The view from above the bomb leads to reliance on nuclear weapons and ultimately to an evolutionary dead-end for our species, while the view from beneath the bomb engages our moral decency and leads to abolishing these devices of mass annihilation and preserving the planet for future generations.
David Krieger, Santa Barbara, Calif.
The writer is the president of the Nuclear Age Peace Foundation.
It Isn’t Enough for Obama to Talk About Nuclear Proliferation at Hiroshima
Los Angeles Times
May 13, 2016
Last year, my organization brought Setsuko Thurlow, a survivor of the U.S. atomic bombing of Hiroshima, to Santa Barbara to honor her for her lifetime of advocacy for the abolition of nuclear weapons. Thurlow and so many other survivors have dedicated their lives to abolishing nuclear weapons so nobody will again suffer as they did.
This is the real lesson of Hiroshima. For the White House to propose a modest speech about the importance of nuclear nonproliferation during the first visit to that city by a sitting president is cowardly and misses the point completely. (“Obama will be first U.S. president to visit Hiroshima — but he’ll make no apologies,” May 10)
Yes, it is important that no additional nations acquire nuclear weapons. But the story of human suffering that Hiroshima tells makes it clear that the 15,000-plus nuclear weapons in the arsenals of a handful of countries must be abolished with urgency.
There exists an international legal obligation to pursue — and bring to a conclusion — negotiations on nuclear disarmament. President Obama should dedicate the final months of his presidency to fulfilling this long-delayed obligation. That would be a legacy worth creating.
Rick Wayman, Santa Barbara
The writer is director of programs for the Nuclear Age Peace Foundation.
The Meaning of Hiroshima, 70 Years Later
Washington Post
April 19, 2016
Regarding the April 16 editorial “The lessons and legacy of Hiroshima”:
The leaders of every nation possessing nuclear weapons should be required to visit Hiroshima. This, of course, includes President Obama and whoever is elected as his successor in November.
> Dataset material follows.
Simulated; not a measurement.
{"formula": "CsMo6Te7", "space_group": "R-3", "property": "orbital make-up of the electronic states", "method": {"name": "r²SCAN+rVV10, with Löwdin's projections of the states", "program": "our DFT code", "known_error": "In our tests on 61 crystals, our DFT code and VASP agreed within 0.05 eV on a centre and 1 point on a share nine times in ten, but another choice of orbitals often changes a share by 10 to 60% of itself, and typically moves a centre by 0.1 eV, or by 0.3 for an early metal's d and 0.7 for a metal's p."}, "notes": ["Our DFT code projects the states on free atoms' orbitals, made orthogonal by Löwdin's method, and our own script averages over energy, so counts and shares are approximate.", "A shell's centre is the mean energy of the middle 80% of its filled states, over all its element's atoms, and its marks are the means around their 10% and 90% points. Its count includes its share of the bonds, so a formally empty shell has one too.", "Energies are from the Fermi level, and states are counted down to −17 eV. A shell may have gaps between its marks, so its centre is a mean and needn't be a level. Weight in a distant band can pull a mark far out, and the centre too.", "Densities of states are of both spins, and are converged to about 5%, except beside narrow peaks and in dips. Those at the Fermi level are averaged over about 0.1 eV, so beside a steep edge they take in its tail.", "The empty d shell of Cs isn't projected on, though those of Ca, Sr and Ba are. So the other atoms' figures take in part of that weight, and can read up to about a fifth higher than they would beside one of those three.", "The rest of the states lies in shells that aren't named, such as most elements' outer s, or in no orbital, as between the atoms. Most metals' empty p shells aren't projected on, so their neighbours' counts and shares take in part of that weight.", "These states are calculated without spin–orbit coupling, which would split Cs 5p and Te 5p."], "structure": {"cell": {"a": 10.318, "c": 25.456}, "sites": [["Cs", "6c", 0, 0, 0.1216], ["Mo", "18f", 0.012, 0.1547, 0.5442], ["Mo", "18f", 0.0173, 0.1543, 0.3646], ["Te", "6c", 0, 0, 0.2757], ["Te", "18f", 0.0016, 0.3698, 0.2967], ["Te", "18f", 0.0073, 0.3695, 0.1199]], "relaxed_in": "r²SCAN+rVV10", "starting_structure": "a calculated one from the Materials Project"}, "values": {"filled_shells": {"Cs 5p": {"electrons_per_atom": 6.0, "centre_eV": -9.08, "lower_mark_eV": -9.1, "upper_mark_eV": -9.0}, "Mo 4d": {"electrons_per_atom": 5.3, "centre_eV": -2.47, "lower_mark_eV": -5.2, "upper_mark_eV": -0.8}, "Te 5s": {"electrons_per_atom": 1.8, "centre_eV": -11.39, "lower_mark_eV": -12.0, "upper_mark_eV": -7.6}, "Te 5p": {"electrons_per_atom": 4.3, "centre_eV": -2.91, "lower_mark_eV": -4.9, "upper_mark_eV": -0.9}}, "states_at_the_fermi_level_per_eV_per_atom": 0.31, "mean_states_per_eV_per_atom_in_ranges_from_the_fermi_level": {"−1.5 to 0 eV": 0.79, "−0.3 to 0 eV": 0.21, "0 to 0.3 eV": 0.47, "0 to 1.5 eV": 0.31}, "shares_at_the_fermi_level_percent": {"Mo 4d": 54, "Te 5p": 43, "Te 5s": 1, "the rest": 3}, "states_at_the_fermi_level_per_eV_per_atom_of_its_element": {"Mo 4d": 0.39, "Te 5s": 0.005, "Te 5p": 0.27}}, "ground_state": {"method": "r²SCAN+rVV10", "program": "our DFT code", "energy_above_hull_meV_per_atom": 1, "magnetic_order": "none"}, "notes_on_the_results": {"notes": ["Within 1.5 eV of the Fermi level the density of states, per eV and atom and averaged over about 0.1 eV, is highest (1.30) at −1.00 eV. It stays above half of that from −2.63 to −0.53 eV, which reaches beyond those 1.5 eV. Unaveraged, it is under 0.002, as in a gap or a very light band, from about +0.27 to +1.12 eV.", "The remaining notes are on the crystal's structure and ground state.", "The ground state's Fermi level lies about 0.3 eV below a gap of about 0.9 eV, with 4 holes between them for every 28 atoms."]}, "run_times": {"this_property": ["Our DFT code, r²SCAN+rVV10 single point with density of states (28 atoms, 5×5×5 k-mesh, 8×8×8 k-mesh for the density of states): 2.7 min on 16 vCPUs (AMD EPYC)."]}}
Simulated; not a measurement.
{"formula": "VFeAl", "space_group": "I4mm", "property": "optical response and colour of a metal", "method": {"name": "r²SCAN", "program": "dft", "known_error": "In our tests on 21 metals, its reflectance near 633 nm missed the measured one by 4 percentage points in the median, but by 19 to 28 in copper, TiN and AuAl₂, and in an earlier test by 38 in VN."}, "notes": ["The spectrum is that of independent particles, without local fields or spin–orbit coupling. The free electrons' damping isn't calculated, but taken as 0.1 eV. The transitions between bands are smeared by 0.1 eV, and their lifetimes, which would smooth peaks and dips, are left out.", "A reflectance is a flat surface's at normal incidence, and the colour is that of its mirror reflection in daylight. They and ε are means over polarisations. The film is free-standing and has that mean ε, and the sunlight is AM1.5G. The sphere is far smaller than the wavelength, and a value for a range is a mean over photon energy. The dip is the lowest clear local minimum from 390 to 750 nm, and its place is only rough.", "These are the figures of the magnetic order that is given, and can change much with that order. The plasma energy and colour can be far off if the moments are false.", "The lowest plasmon is taken as the first energy at which ε₁ rises through zero with an ε₂ under 2, or under 5 if that zero is sharp. The strongest peak of energy loss can lie far higher. Over 8 eV ε₁ often grazes zero, so the plasmon can be many eV wide, and another zero could have counted. Its energy hasn't been tested against measurement.", "The remaining notes are on the crystal's structure and ground state.", "r²SCAN puts the magnetic metals Cr, Fe and Co too low in energy beside many of their compounds, so one that has been made can seem unstable, most of all where that element is among its competing phases.", "r²SCAN can give a metal moments that are too large, or that the real one lacks, and can choose the wrong order."], "caution": "The crystal's structure or ground state is in some doubt; see the notes after the results.", "structure": {"cell": {"a": 2.94, "c": 8.907}, "sites": [["V", "2a", 0, 0, 0], ["Fe", "2a", 0, 0, 0.3595], ["Al", "2a", 0, 0, 0.6879]], "relaxed_in": "r²SCAN", "starting_structure": "a calculated one from the Alexandria database"}, "values": {"unscreened_plasma_energy_of_free_electrons_eV": 4.12, "least_unscreened_plasma_energy_over_polarisations_eV": 3.94, "polarisation_of_plasmon_and_onset": "none, as they are those of the mean ε", "lowest_plasmon_eV": 17.81, "interband_onset_eV": null, "reflectance_percent": {"450 nm": 52, "550 nm": 50, "633 nm": 54, "650 nm": 55}, "permittivity_at_633_nm": {"ε1": 2.8, "ε2": 23}, "dip_in_reflectance": {"wavelength_nm": 570, "reflectance_percent": 49}, "interband_ε2": {"0.5 eV": 26, "0.75 eV": 40, "1 eV": 38, "1.25 eV": 17, "1.5 eV": 24, "2 eV": 21, "3 eV": 19, "5 eV": 7.3}, "colour_CIELAB": {"L*": 76, "a*": 1, "b*": -1, "C*": 2}, "sunlight_absorbed_by_an_opaque_piece_percent": 45, "daylight_through_a_10_nm_film_percent": 21, "width_of_hyperbolic_range_eV": 0.0, "absorption_of_a_small_sphere_in_water_um2_per_um3": {"400 to 700 nm": 11, "700 to 1350 nm": 4.9}, "mean_interband_ε2_from_800_to_2500_nm": 29}, "ground_state": {"method": "r²SCAN", "program": "dft", "energy_above_hull_meV_per_atom": 83, "magnetic_order": "ferrimagnetic", "kind_of_order_is_decided_in_this_method": false}, "notes_on_the_results": {"notes": ["The free electrons' plasma energy is 4.12 eV (4.2 across c and 3.9 along c). The mean ε₁ first rises through zero at 0.59 eV, but with an ε₂ of 40 that is too damped to count as a plasmon. The lowest zero that is sharp, or has little loss, is the plasmon at 17.81 eV.", "Up to 8 eV, the mean ε₂ of the transitions between bands has local peaks of 41 at 0.8 eV, 27 at 1.8 eV and 9.0 at 6.7 eV. It is already over 1 at 0.3 eV, the lowest energy that is looked at, so no onset is given. A clear window, in which it stays under 1 just above the plasmon, is looked for only where the plasmon lies under 5 eV.", "At 633 nm, depending on the polarisation, it reflects 55% across c and 51% along c, a contrast of 4 points.", "Between 0.5 and 5 eV, a small sphere of it in water absorbs with its most prominent peak at 1.24 eV, where its cross-section for each volume is 6.7 μm² per μm³ and ε is −0.70 + 16i for the polarisation that absorbs most. By 5 eV that cross-section has risen further, to 73. The sphere's plasmon needs ε₁ near −3.5 and a small ε₂.", "From 2.58 eV to 3.40 eV, ε₁ is negative for one polarisation and positive for another, and that is the widest of several such stretches. But to count as hyperbolic it has to be larger in size than ε₂ in both, and no such range is 0.05 eV wide. Within that stretch it comes nearest at 3.34 eV, where ε is −1.8 + 16i across c and 3.4 + 29i along c.", "The remaining notes are on the crystal's structure and ground state.", "The magnetic order is undecided, since the lowest states are too close to rank with confidence."]}, "run_times": {"this_property": ["r²SCAN single point with independent-particle optics (3 atoms, 6,400 k-points, 3,200-point k-mesh for the optics, 40 bands, k·p interpolation between the k-points, spin-polarised): 80 s on 4 vCPUs (AMD EPYC)."]}}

Abstract theories of national security and nuclear deterrence have been stubbornly followed for more than 70 years while willfully turning a blind eye to the very real catastrophic human consequences of nuclear weapons.
The Post’s call for further reductions in nuclear arsenals is important, but quantitative reductions lose their meaning when the remaining hundreds or thousands of nuclear weapons are made more “usable” and equipped with new military capabilities.
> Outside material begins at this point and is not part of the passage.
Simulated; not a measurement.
{"formula": "CoBO3", "space_group": "R-3c", "property": "point defect", "of": {"defect": "B vacancy"}, "method": {"name": "HSE06 supercell at one k-point, with the atoms held where r²SCAN left them after a search in PBEsol, and corrected for its size", "program": "VASP 6.6.1, with our DFT code for the band gap and the permittivities, and pydefect 0.10.1 for the correction"}, "notes": ["VASP then ran HSE06 on six of the defect's structures and on the perfect cell, with the atoms held. Those are the states that were stable in r²SCAN or might become so, and the hybrid hasn't tested any other charge. The valence-band top is the perfect cell's highest level, moved by r²SCAN's step from its k-point to the true top, and the gap of 3.3 eV is HSE06's by our DFT code.", "At a charge of −1 or above, the vacancy's holes can bond the anions around it in many ways. So further starting structures brought those anions together, or moved one towards the empty site. The most promising new structures, if any, were also relaxed in r²SCAN, and count where it finds them clearly lower. A still lower one isn't ruled out.", "HSE06 may make the gap of a non-magnetic compound of Co far too wide, as it does pyrite's by over 1 eV, so levels may lie nearer one edge or both than is given.", "The remaining notes are on the crystal's structure and ground state.", "The gap in r²SCAN is typically 20 to 30% too narrow, by our tests."], "caution": "Some of these results are doubtful; see the notes after them.", "values": {"host_band_gap_eV": 3.27, "stable_charges": [0, -1, -2], "further_charges_may_be_stable": true, "transition_levels": [{"charges": "0/-1", "above_valence_band_eV": 2.23, "below_conduction_band_eV": 1.04}, {"charges": "-1/-2", "above_valence_band_eV": 2.75, "below_conduction_band_eV": 0.52}]}, "structure": {"cell": {"a": 4.448, "c": 13.652}, "sites": [["Co", "6b", 0, 0, 0], ["B", "6a", 0, 0, 0.25], ["O", "18e", 0.3086, 0, 0.25]], "relaxed_in": "r²SCAN", "starting_structure": "a calculated one from the Open Quantum Materials Database"}, "ground_state": {"method": "r²SCAN", "program": "our DFT code", "energy_above_hull_meV_per_atom": 42, "magnetic_order": "none"}, "notes_on_the_results": {"notes": ["Charges from +3 to −3 were calculated, in a supercell of 110 atoms whose images lie 9.5 Å apart. There, at one mean-value k-point, away from Γ, VASP relaxed 36 defect structures with PBEsol, and then, with r²SCAN, the best at each charge that the defect held. A relaxation stops, often at its first step in the second functional, once it is predicted to gain under 4 meV more in the first or 8 meV in the second, and that gain is counted. One that runs out of steps may have up to 50 meV left. The size correction (after Kumagai and Oba) uses a static permittivity of 8.8.", "As the Fermi level rises through the gap, the defect's charge goes from 0 to −1, then −2. (0/−1) lies 2.23 eV above the valence-band top and 1.04 eV below the conduction-band bottom. (−1/−2) lies 2.75 eV above the valence-band top and 0.52 eV below the conduction-band bottom. No positive state was found to be stable in the gap.", "Counting from the valence-band top, the study from r²SCAN's energies, in the same gap, has (+1/0) at 0.43 eV; (0/−1) at 2.32 eV; (−1/−2) at 2.86 eV. Not all of that study's levels are settled.", "At a charge of −2, with one unpaired electron and 45% of the atoms' spin on one O, its 3 nearest O (at first 1.37 Å away) move about 0.1 Å outwards. At a charge of −1, with two unpaired electrons and 70% of the atoms' spin on two O, its 3 nearest O (at first 1.37 Å away) move about 0.1 Å outwards. At a charge of 0, with three unpaired electrons and 78% of the atoms' spin on three O, its 3 nearest O (at first 1.37 Å away) move about 0.1 Å outwards.", "At a charge of 0, HSE06 leaves a force of 1.1 eV/Å, net of any in the perfect cell, on an atom, so that state might gain up to some tenths of an eV by relaxing.", "Each charge's spin was chosen at a k-point that splits degenerate levels, and in PBEsol unless another came close there, so a higher one may be the true one. The host's Co may turn high-spin beside a defect, which wasn't sought, so lower states may have been missed.", "The closed shell at a charge of −3 didn't come out stable, but may be, since in r²SCAN the size correction and the valence-band top's move to HSE06's come to over two thirds of its level's height."], "on_the_method": {"known_error": "This sort of defect wasn't checked systematically, but donors' levels deeper than 0.1 eV were 0.3 eV from measured ones on average, and anion vacancies' 0.5 eV."}}, "run_times": {"this_property": ["Our DFT code, r²SCAN single point (10 atoms, 100 k-points): 5 s on 4 vCPUs (Intel Xeon).", "Our DFT code, HSE06 single point with band energies (10 atoms, 200 k-points, bands at 2 k-points): 50 s on 16 vCPUs (Intel Xeon).", "Our DFT code, r²SCAN single point with band energies (10 atoms, 245 k-points, bands at 4 k-points): 5 s on 4 vCPUs (Intel Xeon).", "Our DFT code, r²SCAN DFPT Γ-point phonons, permittivity and Born charges with their ground state (10 atoms, 320 k-points, further k-points of its own for the field's response): 26 s on 16 vCPUs (Intel Xeon).", "pydefect, finite-size charge corrections, 41 runs: 2 to 4 s each on 4 vCPUs, summing to 1.8 min.", "Its runs, timed or not, include those on the perfect crystal, and the semilocal search for the defect's structures."]}}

The United States is in the midst of a $1 trillion, 30-year program to modernize all aspects of its nuclear arsenal: the warheads, delivery systems, production facilities and command-and-control system. The other eight nuclear-armed nations are also engaged in modernization efforts. A visit to Hiroshima would underline the moral and humanitarian imperatives to abolish nuclear weapons. This, taken together with the existing legal obligations to pursue in good faith — and bring to a conclusion — negotiations on nuclear disarmament, makes it clear that continuing with business as usual is unacceptable.
Rick Wayman, Santa Barbara
The writer is director of programs for the Nuclear Age Peace Foundation.